Memory-resident databases require compression schemes that simultaneously achieve high compression ratios and low-latency random access—yet existing methods (e.g., BPE, FSST) struggle to balance both. This paper introduces OnPair, a cache-friendly dictionary-based compression algorithm tailored for in-memory databases. Its core innovation is a single-pass, incremental substring merging mechanism that constructs a dictionary of frequent adjacent substrings without global position tracking; the OnPair16 variant further constrains dictionary entries to 16 bytes and employs optimized longest-prefix matching for efficient parsing. Experiments on real-world datasets show that OnPair matches BPE’s compression ratio while accelerating compression by up to 3.2× and reducing memory overhead by 40–65%. It significantly outperforms state-of-the-art alternatives, achieving superior trade-offs among compression efficiency, random-access performance, and resource consumption.

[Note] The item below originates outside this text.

Calculations on a vacuum-separated HfO₂ (001) slab containing 8 cation planes and constructed from the non-centrosymmetric orthorhombic structure (space group Pca2_1) (2 H₂O added per 26 Å² cell on each of the two surfaces, polar c axis, (+) and (−) faces those of the as-cut slab) with r2SCAN+rVV10 (remark: not checked against measurements; the film left that phase as it relaxed, and what it became depends on the search) yield a mean cation Bader charge in cation layer 1 (counted from the polarization's positive face) of 2.68 e, a mean cation Bader charge in cation layer 2 (counted from the polarization's positive face) of 2.66 e, a mean cation Bader charge in cation layer 3 (counted from the polarization's positive face) of 2.65 e, a mean cation Bader charge in cation layer 4 (counted from the polarization's positive face) of 2.65 e, a mean cation Bader charge in cation layer 5 (counted from the polarization's positive face) of 2.65 e and a mean cation Bader charge in cation layer 6 (counted from the polarization's positive face) of 2.65 e.
Calculations on a Pbcn ZrO₂ (100) slab in vacuum (6 cation layers) (5.0 × 5.6 × 5.2 Å cell setting, -1.5% equibiaxial strain, adsorbate-free) with r2SCAN+rVV10 (remark: not checked against measurements; the Pbcn crystal isn't quite a minimum; the film left that phase as it relaxed, and what it became depends on the search) yield a mean cation Bader charge in cation layer 1 (counted from the surface, mean of both faces) of 2.58 e, a mean cation Bader charge in cation layer 2 (counted from the surface, mean of both faces) of 2.66 e and a mean cation Bader charge in cation layer 3 (counted from the surface, mean of both faces) of 2.67 e.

We present OnPair, a dictionary-based compression algorithm designed to meet the needs of in-memory database systems that require both high compression and fast random access. Existing methods either achieve strong compression ratios at significant computational and memory cost (e.g., BPE) or prioritize speed at the expense of compression quality (e.g., FSST). OnPair bridges this gap by employing a cache-friendly dictionary construction technique that incrementally merges frequent adjacent substrings in a single sequential pass over a data sample. This enables fast, memory-efficient training without tracking global pair positions, as required by traditional BPE. We also introduce OnPair16, a variant that limits dictionary entries to 16 bytes, enabling faster parsing via optimized longest prefix matching. Both variants compress strings independently, supporting fine-grained random access without block-level overhead. Experiments on real-world datasets show that OnPair and OnPair16 achieve compression ratios comparable to BPE while significantly improving compression speed and memory usage.